Oil and water rates for EDFM, mEDFM (NTPFA) and DFM-FV (NTPFA) solutions

Water and oil rates for the producer well are shown in the Fig. 3. The mEDFM and the DFM-FV schemes produce very close results with similar rates and breakthrough times since the NTPFA scheme provides the approximation for non-\(\mathbb {K}\)-orthogonal grids. On the contrast, the original EDFM provides a different solution, with 40% larger breakthrough time.

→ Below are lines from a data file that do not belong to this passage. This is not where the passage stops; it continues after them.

Relaxed structures from a DFT study of Ir on Zn's site in ZnO (P63mc)

They can include metastable forms, forms that only their symmetry keeps from distorting, and reference structures, such as a clean host or a free molecule. Many lattices were held, and may come from another functional. Learned potentials proposed many of the starting structures, and made any amorphous part.

A supercell with the defect (1 Ir, 70 O and 69 Zn atoms, charge +3), relaxed in r2SCAN:
140
Lattice="0 11.2078 -5.2115 8.0885 -8.4059 -5.2115 -8.0885 -8.4059 -5.2115" pbc="T T T"
O 0 -9.336 -13.666
O 0 -3.742 -13.552
Zn 0 -7.476 -13.031
Zn -1.742 -4.764 -12.953
Zn 1.741 -4.764 -12.951
Zn -3.376 -1.936 -12.961
Zn 3.375 -1.935 -12.961
O 0.001 -1.871 -11.298
O -3.221 -7.464 -11.051
O 0 -7.462 -11.058
O 3.221 -7.464 -11.05
O -4.836 0.933 -11.058
O 4.835 0.933 -11.058
O -1.609 -10.26 -11.047
O 1.608 -10.26 -11.048
O -1.621 -4.669 -11.028
O 1.622 -4.671 -11.026
O -3.232 -1.878 -11.032
O 3.232 -1.879 -11.032
O -1.602 0.942 -11.012
O 1.602 0.942 -11.013
Zn -0.001 -15.049 -10.521
Zn -1.705 -12.088 -10.509
Zn 1.704 -12.088 -10.51
Zn 0.001 -3.732 -10.454
Zn -1.61 -0.936 -10.459
Zn 1.611 -0.936 -10.458
Zn 0 -9.311 -10.422
Zn -1.612 -6.551 -10.393
Zn 1.612 -6.552 -10.393
Zn -3.236 -3.743 -10.376
Zn 3.237 -3.743 -10.375
Zn -4.85 -0.919 -10.404
Zn 4.85 -0.919 -10.405
Zn -6.46 1.844 -10.444
Zn 6.459 1.844 -10.445
Zn -3.242 1.873 -10.398
Zn 3.242 1.874 -10.398
Zn 0 1.893 -10.345
O -0.001 -13.079 -10.229
O -3.231 -9.344 -8.454
O 3.232 -9.344 -8.454
O -4.85 -6.543 -8.454
O 4.85 -6.543 -8.454
O 0.001 -3.72 -8.494
O -1.598 -0.949 -8.498
O 1.599 -0.949 -8.498
O -6.477 1.868 -8.463
O 6.477 1.868 -8.463
O 0 -9.347 -8.44
O -1.616 -6.54 -8.43
O 1.616 -6.54 -8.429
O -6.446 -3.724 -8.418
O -3.229 -3.736 -8.417
O 3.23 -3.736 -8.417
O 6.447 -3.724 -8.418
O -4.845 -0.93 -8.438
O 4.846 -0.93 -8.438
O -3.239 1.865 -8.432
O 0 1.886 -8.383
O 3.239 1.865 -8.432
O -4.866 4.671 -8.448
O -1.609 4.678 -8.416
O 1.609 4.678 -8.416
O 4.865 4.671 -8.448
O -1.612 -12.138 -8.329
O 1.614 -12.136 -8.333
Ir 0.001 -13.081 -8.145
Zn -4.855 -10.272 -7.819
Zn 4.855 -10.272 -7.819
Zn -3.237 -7.457 -7.808
Zn 3.238 -7.457 -7.808
Zn 0 -7.44 -7.79
Zn -4.827 -4.693 -7.82
Zn -1.598 -4.663 -7.818
Zn 1.599 -4.663 -7.818
Zn 4.827 -4.693 -7.82
Zn -3.22 -1.859 -7.824
Zn 0 -1.872 -7.808
Zn 3.22 -1.859 -7.824
Zn -6.468 -1.835 -7.83
Zn 6.467 -1.835 -7.829
Zn -4.848 0.928 -7.808
Zn -1.619 0.908 -7.831
Zn 1.619 0.908 -7.83
Zn 4.848 0.928 -7.809
Zn -3.208 3.723 -7.815
Zn 3.208 3.722 -7.814
Zn -1.603 6.558 -7.825
Zn 1.602 6.558 -7.825
Zn -1.63 -10.109 -7.724
Zn 1.631 -10.109 -7.725
Zn 0 3.751 -7.746
O -6.456 -7.474 -5.845
O -3.221 -7.477 -5.833
O 0 -7.483 -5.823
O 3.221 -7.477 -5.833
O 6.455 -7.474 -5.846
O -4.849 -4.682 -5.83
O -1.608 -4.683 -5.842
O 1.608 -4.683 -5.843
O 4.849 -4.682 -5.83
O -3.24 -1.867 -5.849
O 0 -1.872 -5.848
O 3.24 -1.867 -5.848
O -1.632 0.916 -5.85
O 1.632 0.916 -5.85
O -3.254 3.736 -5.839
O 3.255 3.736 -5.839
O -1.628 6.558 -5.844
O 1.628 6.558 -5.844
O 0 9.348 -5.846
O 0 3.742 -5.73
Zn 0 1.806 -5.264
Zn -4.83 -6.553 -5.222
Zn 4.83 -6.553 -5.222
Zn -1.605 -6.54 -5.187
Zn 1.605 -6.54 -5.188
Zn -3.205 -3.731 -5.241
Zn 0 -3.737 -5.219
Zn 3.205 -3.731 -5.241
Zn -4.838 -0.918 -5.225
Zn -1.616 -0.95 -5.214
Zn 1.616 -0.949 -5.214
Zn 4.837 -0.917 -5.224
Zn -3.239 1.861 -5.225
Zn 3.239 1.862 -5.225
Zn -1.67 4.704 -5.241
Zn 1.67 4.704 -5.241
Zn 0 7.481 -5.224
O -3.247 -3.73 -3.255
O 3.247 -3.73 -3.255
O 0 -3.726 -3.244
O -1.622 -0.945 -3.239
O 1.622 -0.945 -3.238
O 0 1.84 -3.223
Zn 0 3.734 -3.072
Zn 0 -1.867 -2.614
Zn -1.643 0.911 -2.631
Zn 1.642 0.912 -2.63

Figure 4 shows the oil pressure and the water saturation fields at the time \(T=45\) days. One can see that the mEDFM (NTPFA) and the DFM-FV methods produce almost identical results, whereas the EDFM solution is noticeably different from them. It should be noted that the DFM-FV requires grid modification to take fractures into account explicitly, which may complicate the reservoir simulation. The mEDFM provides a viable alternative.

Fig. 4

Oil pressure (left) and water saturation (right) fields for the two-phase flow, T \(=\) 45 days. Top: EDFM solution; middle: mEDFM (NTPFA) solution; bottom: DFM-FV (NTPFA) solution

5 Conclusion

We present the application of the new monotone embedded discrete fracture method (mEDFM) for the two-phase flows in fractured media. The method combines the EDFM approach with the monotone nonlinear two-point flux approximation.

Numerical experiments show that in anisotropic media the two-phase flow modelling with the mEDFM provides the accurate solution (in contrast to the conventional EDFM), and is in a good agreement with the discrete fracture method, which assumes explicit representation of the fractures by the grid.